Task item: According to the thread on processing IQueryable data in batches, how many times does the extension method given in the solution loop through the IQueryable?

Text:
Search code examples
c#.netlinq-to-sql

IQueryable<T> extension method to take data in batches


Has anyone found/coded extension method that query data (using linq to sql) in batches? I've seen IEnumerable extensions but I'm looking for something I might use like this:

IQueryable<Order> orders = from i in db.Orders select i;
foreach(var batch in orders.InBatches(100))
{
   //batch of 100 products
   foreach(var order in batch)
   {
      //do something
   }
}

Solution

  • What you can do is this:

    public static IEnumerable<T[]> InBatches<T>(this IQueryable<T> collection, int size)
    {
        List<T> batch = new List<T>(size);
    
        foreach (T item in collection)
        {
            if (batch.Count == size)
            {
                yield return batch.ToArray();
                batch.Clear();
            }
    
            batch.Add(item);
        }
    
        if (batch.Count > 0) yield return batch.ToArray();
    }
    

    This extension method loops through the IQueryable once (i.e. one single query to the database) and spits out batches as arrays in a streaming fashion. By streaming the results, it allows just a subset of the data to be kept in memory (which is interesting for very large data sets).

    Usage:

    IQueryable<Order> orders = from order in db.Orders select order;
    foreach (Order[] batch in orders.InBatches(size: 100))
    {
       // Batch of 100 products
       foreach(Order order in batch)
       {
          //do something
       }
    }

Entries shown:
# A fitted model's guesses (not first-principles results)

V3Pt on AlSb(001) / ML-r²SCAN with HSE06 band edges (remark: this method failed a lab check) / electron barrier 1.1 eV
CH4MoN2O4 (P2/c) / ML-r²SCAN+rVV10 / mean lattice thermal conductivity with one isotope of each element at 300 K by the Boltzmann equation in r2SCAN 2.0 W/(m K)
melt-quenched amorphous InHfGeOx (In:Hf:Ge = 51:31:18) / ML-r²SCAN+rVV10 (remark: a learned potential made the glass) / Young's modulus 111 GPa
Pt2Si (100) [I4/mmm] contact on SrTiO3 (100) [Pm-3m] / ML-r²SCAN+rVV10 with HSE06 band edges (remark: this method failed a lab check) / electron barrier 0.6 eV
melt-quenched amorphous Si-Mg-O-N (cation ratio Si:Mg = 89:11, N/(N+O) = 0.29) / ML-r²SCAN (remark: a learned potential made the glass) / formation energy -2.3 eV/atom
Li2Ca3(SeO3)4 (P-1) / ML-r²SCAN / hole mass 7 m_e
melt-quenched amorphous zinc phosphorus oxide (P/(Zn+P) = 0.16) / ML-r²SCAN+rVV10 (remark: a learned potential made the glass) / density 4.9 g/cm³
Y2LuPa3Mn3Al6Si (P4mm) / ML-r²SCAN, quasi-harmonic to first order / mean linear thermal expansion at 300 K by r2SCAN 11 10⁻⁶/K
melt-quenched amorphous Ga–Si–B (3 at.% Ga, 78 at.% Si and 19 at.% B, 2.630 g/cc) / ML-r²SCAN+rVV10 (remark: a learned potential made the glass) / formation energy 0.3 eV/atom
P21/c MoO2(10-1) on P-3m1 MgAl2C2(0001) / ML-r²SCAN+rVV10 (remark: this method failed a lab check) / work of separation 1.5 J/m²
Li5SbP2O10 (P21) / ML-r²SCAN+rVV10 / shear modulus 41 GPa
Cu host with O solute at T = 600 K / ML-r²SCAN / free energy of segregation to grain boundaries -0.8 eV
Ca3Hf2SnN6 [C2/m] was studied in ML-r²SCAN + spin-orbit coupling, where its conduction spin splitting equals 0.0 meV.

Approximate values from a learned model for materials that may not exist (not simulated directly).

Compound; Space group; Case; Functional; Remark; Result
Sr5Re3O15(NO3); No. 185; -; ML-r2SCAN; -; estimated smallest same-k valence-to-conduction gap with SOC 2.87 eV
CaTi2O; No. 65; neutral V_O, O-rich; ML-r2SCAN; -; formation energy before geometry optimization 6.5 eV
Rh2TiAl; No. 225; -; ML-r2SCAN; -; spectral reflectance R(λ) at 450 nm 47.0 %
AgCu3O2; R-3m; interstitial H, in the growth that favours it most; ML-r²SCAN with HSE06 band edges; further charges may be stable; formation energy (charge 0, Fermi level at VBM) 1.77 eV
V4CaP2Se; No. 187; -; ML-r2SCAN; -; ratio of bulk to shear moduli (K/G) 1.42
SrCu9Ca4; No. 140; -; ML-r2SCAN; -; modulus of elasticity 64 GPa
Zn8Ga10NiRh; No. 123; -; ML-r2SCAN; -; longitudinal wave velocity 4.11 km/s
Sr2RhGe8; No. 123; -; ML-r2SCAN; -; abs. cross section per particle volume (small sphere in water, 700–1350 nm) 2.70 μm²/μm³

Estimates, from a fitted model

Each compound, then its ML-estimated fundamental gap [electron-volts]
SnH$_7$Cl$_{1.2}$F$_{1.8}$O$_4$ = 5.35
Na4Br2O0.5S0.5 = 3.52
Zr3Gd5AuS3O12 = 2.74
Zn$_{0.4}$Cd$_{2.6}$P$_2$ = 0.79
CrAsSe$_3$ = 0.78
Rb24Ca3Sb2Te3P6 = 1.12
Al$_{1.9}$Ti$_{0.1}$O$_{3.01}$ = 5.31
K2Zn2S3 = 3.72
formula, symmetry, functional, result
SbAuSe2S, P-1, ML-r²SCAN+rVV10 shifted to the HSE06 gap, threshold energy for direct absorption of 10 per micrometer 1.67 eV
Rb2BaCr2O8, "R-3m, No. 166", ML-r²SCAN shifted to the HSE06 gap, "n (E ∥ c, λ = 589 nm) 1.98"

Task: estimate the ML-DFT-r2SCAN result for monoclinic Pd2 Pt1 Zn6 in C2/m, No. 12.
Answer: formation energy per atom -0.43 eV per atom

Properties predicted by machine learning for materials that may not exist (not first-principles results)

We ran ML-r2SCAN+rVV10 on Ag(XeBr2)2(AsBr6) (space group I4/mcm) (remark: without LO-TO splitting) and found that its highest optical phonon frequency at Γ is 282 cm^-1.

When BiAgTm2SeS4 (space group #9) is calculated with ML-r2SCAN+rVV10 (remark: without LO-TO splitting), the highest optical phonon frequency at Γ is 302 cm^-1.

We ran ML-r2SCAN+U on thallium(I) hexanitrocobaltate(III) (space group #202) (remark: without LO-TO splitting) and found that its highest optical phonon frequency at Γ is 1447 cm^-1.

When the strontium palladium zirconium oxide Sr2PdZrO6 (space group #14) is calculated with ML-DFT (r2SCAN) (remark: without LO-TO splitting), the highest optical phonon frequency at Γ is 778 cm^-1.

We ran ML-r2SCAN+U on ReO3-type scandium(III) fluoride (remark: without LO-TO splitting) and found that its highest optical phonon frequency at Γ is 525 cm^-1.

When ZrHfKAs3S6O6 (space group #167) is calculated with ML-DFT (r2SCAN) (remark: without LO-TO splitting), the highest optical phonon frequency at Γ is 885 cm^-1.

We ran ML-DFT (r2SCAN) on the yttrium scandium chromium oxide Y2ScCrO6 (space group #14) (remark: without LO-TO splitting) and found that its highest optical phonon frequency at Γ is 680 cm^-1.

When PrRb7Se3O14 (space group #4) is calculated with ML-DFT (r2SCAN) (remark: without LO-TO splitting), the highest optical phonon frequency at Γ is 852 cm^-1.

We ran ML-DFT (r2SCAN) on the magnesium silicide MgSi3 (space group #14) (remark: without LO-TO splitting) and found that its highest optical phonon frequency at Γ is 445 cm^-1.

We ran ML-DFT (r2SCAN) on Ho2O3 (space group P-3m1) (remark: without LO-TO splitting) and found that its highest optical phonon frequency at Γ is 507 cm^-1.

We ran ML-DFT (r2SCAN) on Cu2MoO6 (space group P42/mnm) (remark: without LO-TO splitting) and found that its highest optical phonon frequency at Γ is 775 cm^-1.

When MnCo2GeTe2S2 (space group #2) is calculated with ML-DFT (r2SCAN) (remark: without LO-TO splitting), the highest optical phonon frequency at Γ is 341 cm^-1.

When the potassium lead vanadium oxide K2PbV4O12 (space group #82) is calculated with ML-DFT (r2SCAN) (remark: without LO-TO splitting), the highest optical phonon frequency at Γ is 972 cm^-1.

When Y(HCO2)3 (space group Cmm2) is calculated with ML-DFT (r2SCAN) (remark: without LO-TO splitting), the highest optical phonon frequency at Γ is 3351 cm^-1.

We ran ML-r2SCAN+rVV10 on Ba6Zn6SbAs5I6 (space group P422) (remark: without LO-TO splitting) and found that its highest optical phonon frequency at Γ is 240 cm^-1.

We ran ML-DFT (r2SCAN) on the barium lanthanum aluminum oxide BaLaAlO4 (space group #19) (remark: without LO-TO splitting) and found that its highest optical phonon frequency at Γ is 794 cm^-1.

Response: Once, i.e. one single query to the database.